The Spurious Tertullian on the Law
Incidentally, Tertullian has another book I believe is falsely attributed to him -- Adversus Judeos --Against the Jews. It appears unfinished and a thief tried to complete it. What betrays this work is not authentic is that it contains portions completely opposite of what we read above. Tertullian in this work now claims Jews are replaced by Christians, the OT is defunct, including Sabbath. For information on this, see "Against the Jews." There are silly anachronisms that prove a much later hand than one living in the 200s was involved. For example, the hand supposed that the Romans had not yet conquered Britain as of the 200s when Tertullian lived, when it was already 200 years in their hands in Tertullian's day. Id. Thus, there is every reason to believe this work was created in the 300s when distancing Christianity from Judaism became government policy by Rome, especially Constantine. The English translation is found at this link. Unworthy of Tertullian are claims that Abraham and Enoch did not keep Sabbath, which is (a) unproven and (b) unlike Tertullian's normal reasoning from proof in the text. See Id., ch. 4.
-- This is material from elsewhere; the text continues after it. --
0.6667, 0.1667, 0.1305], ["C", 0.8333, 0.5, 0.1305], ["C", 0.0, 0.8333, 0.1305], ["C", 0.0, 0.3333, 0.1305], ["Si", 0.1667, 0.6667, 0.174], ["Si", 0.3333, 0.0, 0.174], ["Si", 0.1667, 0.1667, 0.174], ["Si", 0.3333, 0.5, 0.174], ["Si", 0.5, 0.8333, 0.174], ["Si", 0.5, 0.3333, 0.174], ["Si", 0.6667, 0.6667, 0.174], ["Si", 0.8333, 0.0, 0.174], ["Si", 0.6667, 0.1667, 0.174], ["Si", 0.8333, 0.5, 0.174], ["Si", 0.0, 0.8333, 0.174], ["Si", 0.0, 0.3333, 0.174], ["C", 1.0, 0.5, 0.1883], ["C", 0.1667, 0.8333, 0.1883], ["C", 0.0, 0.0, 0.1883], ["C", 0.1667, 0.3333, 0.1883], ["C", 0.3333, 0.6667, 0.1883], ["C", 0.3333, 0.1667, 0.1883], ["C", 0.5, 0.5, 0.1883], ["C", 0.6667, 0.8333, 0.1883], ["C", 0.5, 1.0, 0.1883], ["C", 0.6667, 0.3333, 0.1883], ["C", 0.8333, 0.6667, 0.1883], ["C", 0.8333, 0.1667, 0.1883], ["Si", 1.0, 0.5, 0.2319], ["Si", 0.1667, 0.8333, 0.2319], ["Si", 0.0, 0.0, 0.2319], ["Si", 0.1667, 0.3333, 0.2319], ["Si", 0.3333, 0.6667, 0.2319], ["Si", 0.3333, 0.1667, 0.2319], ["Si", 0.5, 0.5, 0.2319], ["Si", 0.6667, 0.8333, 0.2319], ["Si", 0.5, 1.0, 0.2319], ["Si", 0.6667, 0.3333, 0.2319], ["Si", 0.8333, 0.6667, 0.2319], ["Si", 0.8333, 0.1667, 0.2319], ["C", 0.1667, 0.6667, 0.2465], ["C", 0.3333, 0.0, 0.2465], ["C", 0.1667, 0.1667, 0.2465], ["C", 0.3333, 0.5, 0.2465], ["C", 0.5, 0.8333, 0.2465], ["C", 0.5, 0.3333, 0.2465], ["C", 0.6667, 0.6667, 0.2465], ["C", 0.8333, 0.0, 0.2465], ["C", 0.6667, 0.1667, 0.2465], ["C", 0.8333, 0.5, 0.2465], ["C", 0.0, 0.8333, 0.2465], ["C", 0.0, 0.3333, 0.2465], ["H", 0.1667, 0.6667, 0.2711], ["H", 0.3333, 0.0, 0.2711], ["H", 0.1667, 0.1667, 0.2711], ["H", 0.3333, 0.5, 0.2711], ["H", 0.5, 0.8333, 0.2711], ["H", 0.5, 0.3333, 0.2711], ["H", 0.6667, 0.6667, 0.2711], ["H", 0.8333, 0.0, 0.2711], ["H", 0.6667, 0.1667, 0.2711], ["H", 0.8333, 0.5, 0.2711], ["H", 0.0, 0.8333, 0.2711], ["H", 0.0, 0.3333, 0.2711], ["O", 0.9852, 0.5148, 0.9638], ["O", 0.9988, 0.429, 0.7292], ["Hf", 0.4764, 0.1787, 0.6989], ["O", 0.679, 0.5225, 0.9087], ["Hf", 0.9033, 0.5803, 0.7654], ["O", 0.5135, 0.1614, 0.9008], ["O", 0.6562, 0.341, 0.9626], ["O", 0.1369, 0.2952, 0.7302], ["O", 0.8588, 0.0395, 0.7177], ["O", 0.2029, 0.959, 0.8377], ["Hf", 0.537, 0.4341, 0.7676], ["Hf", 0.715, 0.8082, 0.7584], ["O", 0.5619, 0.6086, 0.8499], ["O", 0.26, 0.5749, 0.8139], ["Hf", 0.1685, 0.706, 0.819], ["O", 0.8585, 0.9411, 0.7913], ["O", 0.8512, 0.7743, 0.8543], ["Hf", 0.1545, 0.4289, 0.7684], ["O", 0.5123, 0.5165, 0.6676], ["Hf", 0.1577, 0.2038, 0.8798], ["O", 0.982, 0.0018, 0.9625], ["O", 0.2624, 0.4385, 0.8746], ["Be", 0.6252, 0.5089, 0.8383], ["O", 0.3391, 0.3265, 0.9138], ["O", 0.8032, 0.7822, 0.7147], ["O", 0.339, 0.1694, 0.6681], ["Hf", 0.6649, 0.0145, 0.7014], ["O", 0.0936, 0.006, 0.7251], ["O", 0.1671, 0.0532, 0.7881], ["Hf", 0.4779, 0.8524, 0.9312], ["O", 0.568, 0.8484, 0.7302], ["Be", 0.1442, 0.6754, 0.8987], ["Hf", 0.6771, 0.805, 0.8716], ["O", 0.821, 0.5353, 0.7188], ["Hf", 0.4942, 0.2906, 0.9322], ["O", 0.9957, 0.1997, 0.9093], ["O", 0.1458, 0.8138, 0.9643], ["O", 0.5134, 0.4001, 0.8163], ["Hf", 0.8531, 0.0194, 0.9324], ["O", 0.1523, 0.8289, 0.6686], ["Hf", 0.6821, 0.66, 0.9384], ["O", 0.0074, 0.4894, 0.6694], ["Hf", 0.9672, 0.3704, 0.9308], ["O", 0.4651, 0.1977, 0.7753], ["O", 0.4996, 0.4995, 0.9612], ["Hf", 0.8538, 0.1198, 0.8167], ["O", 0.5497, 0.7665, 0.7868], ["O", 0.5279, 0.3629, 0.7228], ["O", 0.8199, 0.2315, 0.8481], ["Be", 0.6295, 0.2213, 0.7771], ["O", 0.3511, 0.1705, 0.9628], ["O", 0.512, 0.6783, 0.9107], ["O", 0.289, 0.5904, 0.735], ["Hf", 0.3358, 0.9852, 0.8745], ["Hf", 0.8778, 0.6294, 0.8801], ["Be", 0.0434, 0.1276, 0.7244], ["O", 0.0114, 0.2632, 0.7927], ["O", 0.3567, 0.6751, 0.9603], ["Hf", 0.3573, 0.4752, 0.8313], ["O", 0.5027, 0.9942, 0.9626], ["O", 0.8221, 0.1888, 0.6701], ["O", 0.6637, 0.3469, 0.6695], ["Hf", 0.6859, 0.2711, 0.8679], ["O", 0.1637, 0.3288, 0.6679], ["O", 0.1655, 0.3716, 0.9596], ["Hf", 0.1712, 0.4703, 0.6983], ["O", 0.312, 0.8691, 0.7868], ["Hf", 0.002, 0.919, 0.8198], ["O", 0.8285, 0.3754, 0.9024], ["Hf", 0.6553, 0.5639, 0.7003], ["O", 0.8427, 0.1769, 0.961], ["O", 0.8346, 0.6677, 0.6677], ["O", 0.003, 0.7448, 0.8005], ["O", 0.6663, 0.9285, 0.8398], ["Be", 0.8362, 0.9198, 0.691], ["O", 0.0525, 0.5465, 0.7852], ["O", 0.2616, 0.2558, 0.8387], ["O", 0.6889, 0.8706, 0.6704], ["Be", 0.4515, 0.6825, 0.7333], ["O", 0.8478, 0.6731, 0.9641], ["Hf", 0.3133,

A similar fraud was written in Tertullian's name -- De Idolatria. There Tertullian says supposedly: "Even the Jewish celebrations, which once were agreeable to God, are now forbidden." Id., Section VI, paraphrased at 223. This says, in effect, God intends all Jewish festivals to cease - which clearly is a Roman doctrine of the 300s, not a Christian one of the early 200s. Again, this is an obvious adulteration to promote the 'antiquity' of evolving later orthodoxy.
Remember also that the opening paragraphs of Against Marcion are a complaint by Tertullian that someone took hold of a prior version of Against Marcion, and made unwanted edits to it and published it which Tertullian complains about. There is sometimes no safeguard to know what parts of a work are authentic or not.
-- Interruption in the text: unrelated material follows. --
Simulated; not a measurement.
{"property": "structure and energy of a dislocation's core", "host": "AlSb", "host_structure": "zinc-blende", "dislocation": "30° Shockley partial", "burgers_vector": "1/6⟨112⟩, 2.52 Å long", "line": "⟨110⟩", "glide_plane": "{111}", "form": "glide set, with its core atoms paired along the line", "series": "The 30° Shockley partial by host and by form, and the dislocations of AlSb.", "cell": "A periodic cell of 288 atoms, 8.7 Å long along the line, has two straight dislocations of opposite sign, joined by a ribbon of intrinsic stacking fault. Each lies 21 Å from the nearest other, and the cell was strained to cancel its mean stress, except along the line. The two cores are chemically unlike, and can carry opposite charges, which shifts each one's electrostatic potential.", "method": "Plane-wave PAW DFT, at 0 K, with no vibrations or spin–orbit coupling. Every run has a cutoff of 330 eV (the middle of its fade, and below the program's default for many elements), with the DFT code's larger frozen core for Sb, and Gaussian smearing of 0.01 eV. r²SCAN relaxed the structures, at its own lattice. The values in HSE06 and a dielectric-dependent r²SCAN hybrid (9.7% exact exchange, which is 1/ε∞ in r²SCAN) are single points on those. Each supercell's energy follows the DFT code's search for lower electronic states, magnetic ones included. Forces are under 0.005 eV/Å on a 1×1×2 k-mesh that is shifted by a quarter step. The final energies and bands are on Γ-centred meshes, of 1×1×6 in r²SCAN, and 1×1×4 in HSE06 and the dielectric-dependent r²SCAN hybrid.", "search": "Classical potentials, fitted to other crystals of this sort or to this one, relaxed 693 starts from elasticity, some after heating. DFT relaxed 3 of their low or well-known forms. The learned potential PET-MAD then relaxed 320 random leaps from the lowest, and DFT relaxed 2 of its other forms. Only neutral, stoichiometric cells of this period were tried.", "definition": "Energies are for each Å of one dislocation, as the mean of the two. The excess is over the same atoms in the perfect crystal, and depends on this cell. The core's energy is that less the array's anisotropic elastic energy and the fault's, such that a lone dipole of width d along x has 2 E_core + 2 K ln(d/b) + γd. So it depends on the choice of b as the core's radius. The excess volume is the cell's over the crystal's for the same atoms, at the crystal's length along the line. Forms are compared by the core's energy, with r²SCAN's elastic and fault energies in every method.", "known_errors": "This kind of calculation missed its check against measurements. Only 4 of 11 HSE06 level depths were within a factor of 1.5 (median error 61%), and those of partials in CdTe, ZnSe and GaN, which charge each other in these cells, were 680–850% too deep. r²SCAN matched 9 of 11 imaged forms, no better than guessing, missing AlN's edge and GaN's mixed core. Two spacings in CdTe were 1% and 11% too wide. Energies and bond lengths are unchecked. For the lowest forms of 12 partials and Lomer dislocations, a cell with 1.8 times the atoms changed the core's energy by 0.005 eV/Å (2%) on average, and the array's HSE06 gap by 0.05 eV (5%). Split and metallic cores can change several times as much. In 19 random cases, twice as many leaps from another seed found a lower form twice, by up to 0.015 eV/Å (4%), and once missed the first search's, by 0.07 eV/Å (12%). Wurtzites' threading screw and mixed cores are harder: in four of eight, further searches found forms lower by 0.06 to 0.27 eV/Å (4 to 12%). They also lowered the screws of Si, Ge and diamond by 5 to 18%, by turning a bond or splitting the core, which in other cores only the potential's leaps could try. In 48 tests of r²SCAN, PBEsol and RPBE on small cells, these settings gave forces within 0.5% of those at 600 eV with the default cores.", "excess_energy_eV_per_ang": {"r²SCAN": 0.322, "HSE06": 0.319, "dielectric-dependent r²SCAN hybrid": 0.333}, "agreement": "They span 0.014 eV/Å, or 4% of their mean size.", "in_r²SCAN": {"core_energy_eV_per_ang": 0.116, "elastic_energy_eV_per_ang": 0.188, "prefactor_K_eV_per_ang": 0.107, "fault_energy_mJ_per_m2": 28, "excess_volume_ang3_per_ang": 1.4, "crystal": {"lattice_ang": {"a": 6.18}, "stiffness_GPa": {"C11": 86, "C12": 40, "C44": 41}}}, "forms": {"energy_over_r²SCAN's_lowest_form_eV_per_ang": {"glide set, with its core atoms paired along the line": {"r²SCAN": 0.0, "HSE06": 0.0, "dielectric-dependent r²SCAN hybrid": 0.0}, "another bonding, which relaxed from the start 'shuffle set, without the glide set's core column'": {"r²SCAN": 0.337, "HSE06": 0.345, "dielectric-dependent r²SCAN hybrid": 0.35}}, "agreement": "No method puts another form more than 0.005 eV/Å below r²SCAN's lowest.", "caution": "Some of these results are doubtful; see the notes after them.", "starts_that_gave_no_form_of_their_own": {"glide set, unreconstructed": "It became like the form: glide set, with its core atoms paired along the line."}, "notes_on_the_results": {"caution": ["The forms' two cores ended from 21 to 26 Å apart along x. The elastic term makes up for that only roughly: one 60° core of Si differed by 0.06 eV/Å (18%) between 17 and 21 Å."]}}, "Kohn_Sham_levels": {"about": "In eV above the perfect crystal's valence edge, as the potential at the atoms farthest from the cores places it, and at the mesh's k-points. Each lowest_empty_level includes any fall that r²SCAN finds on a mesh with 3×3 points across the line, which catches valleys away from Γ. They include the shifts from the array's strain and its fault. Where has_gap is false, bands overlap or are partly filled. bands has up to four filled and four empty ones that reach into the gap (in a magnetic cell each is one spin's), each as its lowest and highest level, its filling, and at its end nearest mid-gap its shares within 2.3 bonds of the Al core and the Sb core (where an even spread gives 0.11).", "r²SCAN": {"crystal's_gap": 1.52, "highest_filled_level": 0.14, "lowest_empty_level": 1.0, "has_gap": true}, "HSE06": {"crystal's_gap": 1.79, "highest_filled_level": 0.14, "lowest_empty_level": 1.35, "has_gap": true, "bands": [[-0.15, 0.07, 1.0, 0.23, 0.05], [0.04, 0.14, 1.0, 0.26, 0.05], [1.35, 1.56, 0.0, 0.0, 0.86], [1.62, 2.11, 0.0, 0.01, 0.51], [1.69, 2.12, 0.0, 0.03, 0.38]]}, "dielectric-dependent r²SCAN hybrid": {"crystal's_gap": 1.92, "highest_filled_level": 0.14, "lowest_empty_level": 1.39, "has_gap": true}}, "structure_in_r²SCAN": {"about": "z is along the line, and y normal to {111}. The atoms nearest to a core are given as element, x, y and z in Å from its middle, and Löwdin charge in e (less the cell's mean). Atoms count as bonded within 1.2 times the crystal's bond, and like ones that share no unlike neighbour within 1.22 times their covalent radii's sum and 1.4 bonds (1.5 if both lack a neighbour). A core is named after the element of most of its oddly bonded atoms.", "cell_ang": [[23.35, -21.43, 1.04], [22.16, 21.43, -0.94], [0.0, 0.0, 8.74]], "Al core": {"period_ang": 8.74, "in_8.74_ang_of_line": {"rings_of_3_4_5_or_7_atoms": {"5": 3}, "atoms_without_their_four_usual_neighbours": {"Al bonded to 1 Al and 3 Sb": 2}}, "shortest_and_longest_bonds_ang": {"Al–Sb": [2.63, 2.77], "Al–Al": [2.62, 2.62]}, "least_and_greatest_bond_angle_deg": [86, 129], "least_and_greatest_Voronoi_volume_percent_over_the_crystal's": [-4.9, 9.4], "electron's_potential_energy_around_it_over_the_far_atoms'_eV": 0.11, "atoms": ["Al 0.05 0.55 2.52 -0.04", "Al 0.11 0.55 5.13 -0.03", "Sb -2.04 -0.56 6.37 -0.08", "Sb 2.19 -0.58 1.26 -0.09", "Sb -2.26 -0.62 2.02 -0.07", "Sb 2.43 -0.64 5.61 -0.07", "Sb 0.11 3.06 6.03 -0.07", "Sb 0.07 3.09 1.71 -0.06", "Al -3.39 0.30 8.51 0.08", "Al -3.48 0.24 4.23 0.07", "Al 3.55 0.30 7.86 0.09", "Al 3.65 0.23 3.40 0.08", "Al -1.88 -3.21 6.79 0.07", "Al -1.91 -3.25 2.43 0.07", "Al 2.02 -3.24 0.81 0.08", "Al 2.06 -3.27 5.16 0.08", "Al -1.13 3.88 8.25 0.07", "Sb -0.52 -4.08 4.68 -0.07", "Sb -0.54 -4.08 0.31 -0.07", "Al -1.13 4.01 3.90 0.06", "Sb -3.58 2.93 4.07 -0.07", "Sb -3.61 2.96 8.43 -0.06", "Al 2.58 3.91 1.51 0.07", "Al 2.60 3.91 5.85 0.07", "Sb 3.80 2.93 3.65 -0.07", "Sb 3.78 2.98 8.03 -0.07"]}, "Sb core": {"period_ang": 8.74, "in_8.74_ang_of_line": {"rings_of_3_4_5_or_7_atoms": {"5": 3}, "atoms_without_their_four_usual_neighbours": {"Sb bonded to 3 Al and 1 Sb": 2}}, "shortest_and_longest_bonds_ang": {"Al–Sb": [2.63, 2.77], "Sb–Sb": [2.93, 2.93]}, "least_and_greatest_bond_angle_deg": [92, 124], "least_and_greatest_Voronoi_volume_percent_over_the_crystal's": [-4.6, 8.3], "electron's_potential_energy_around_it_over_the_far_atoms'_eV": -0.1, "atoms": ["Sb -0.09 -1.09 2.00 0.04", "Sb -0.16 -1.09 7.81 0.04", "Al 2.13 0.00 6.81 0.07", "Al 2.29 0.02 2.25 0.05", "Al -2.37 0.03 3.00 0.07", "Al -2.53 0.06 7.56 0.05", "Sb 1.87 2.62 6.22 -0.07", "Sb 1.91 2.65 1.83 -0.07", "Sb -2.03 2.66 3.56 -0.08", "Sb -2.07 2.69 7.95 -0.08", "Sb 3.35 -0.89 4.56 -0.06", "Al 0.55 3.49 3.94 0.08", "Al 0.52 3.50 8.33 0.08", "Sb -3.56 -0.90 5.24 -0.07", "Sb 3.59 -0.91 0.14 -0.06", "Al -0.16 -3.70 7.19 0.05", "Al -0.13 -3.71 2.62 0.05", "Sb -3.83 -0.88 0.93 -0.06", "Sb 1.06 -4.42 4.89 -0.06", "Sb 1.18 -4.66 0.51 -0.06", "Al -3.34 3.58 5.74 0.07", "Al -3.35 3.59 1.39 0.07", "Al 3.57 -3.56 4.67 0.06"]}}, "run_times": ["r²SCAN relaxations of a clean dipole's atoms and cell, in the DFT code, 4 runs (284 to 288 atoms): 512 to 793 s each on 16 vCPUs (AMD EPYC).", "r²SCAN band edges of a clean dipole, in the DFT code, 2 runs (288 atoms): 43 to 60 s each on 16 vCPUs (AMD EPYC).", "r²SCAN band edges of a clean dipole, in the DFT code (288 atoms): 25 s on one H200.", "r²SCAN single point of a clean dipole, with a search for lower electronic states, in the DFT code (288 atoms): 20 s on one H200.", "HSE06 single point of a clean dipole, with a search for lower electronic states, in the DFT code (288 atoms): 36 s on one H200.", "dielectric-dependent r²SCAN hybrid single point of a clean dipole, with a search for lower electronic states, in the DFT code (288 atoms): 41 s on one H200.", "r²SCAN relaxations of the stacking fault alone, in the DFT code (12 atoms): 50 s on 8 vCPUs (AMD EPYC).", "a search for other forms of the cores, with the learned potential PET-MAD, 2 runs (284 to 288 atoms): 366 to 610 s each on 16 vCPUs (AMD EPYC, Intel Xeon).", "r²SCAN single point of the perfect supercell, with a search for lower electronic states, in the DFT code (288 atoms): 20 s on one H200.", "HSE06 single point of the perfect supercell, with a search for lower electronic states, in the DFT code (288 atoms): 28 s on one H200.", "dielectric-dependent r²SCAN hybrid single point of the perfect supercell, with a search for lower electronic states, in the DFT code (288 atoms): 38 s on one H200."]}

This proves that when statements as Tertullian in Against Marcion -- in what scholars accept as the likely authentic version -- do survive which are contrary to later orthodoxy against the Law's continuity -- those words of Tertullian upholding the Law -- despite Rome's later effort vigorously to do away with Jewish legal rules in the 300s, means there were just too many copies of Against Marcion to successfully alter it in the 300s. It was a well-read book, with numerous surviving copies, as opposed to these other works attributed to Tertullian which he never apparently ever wrote. Thus, those portions of Against Marcion -- the most widely published work of the second century -- are unquestionably authentic.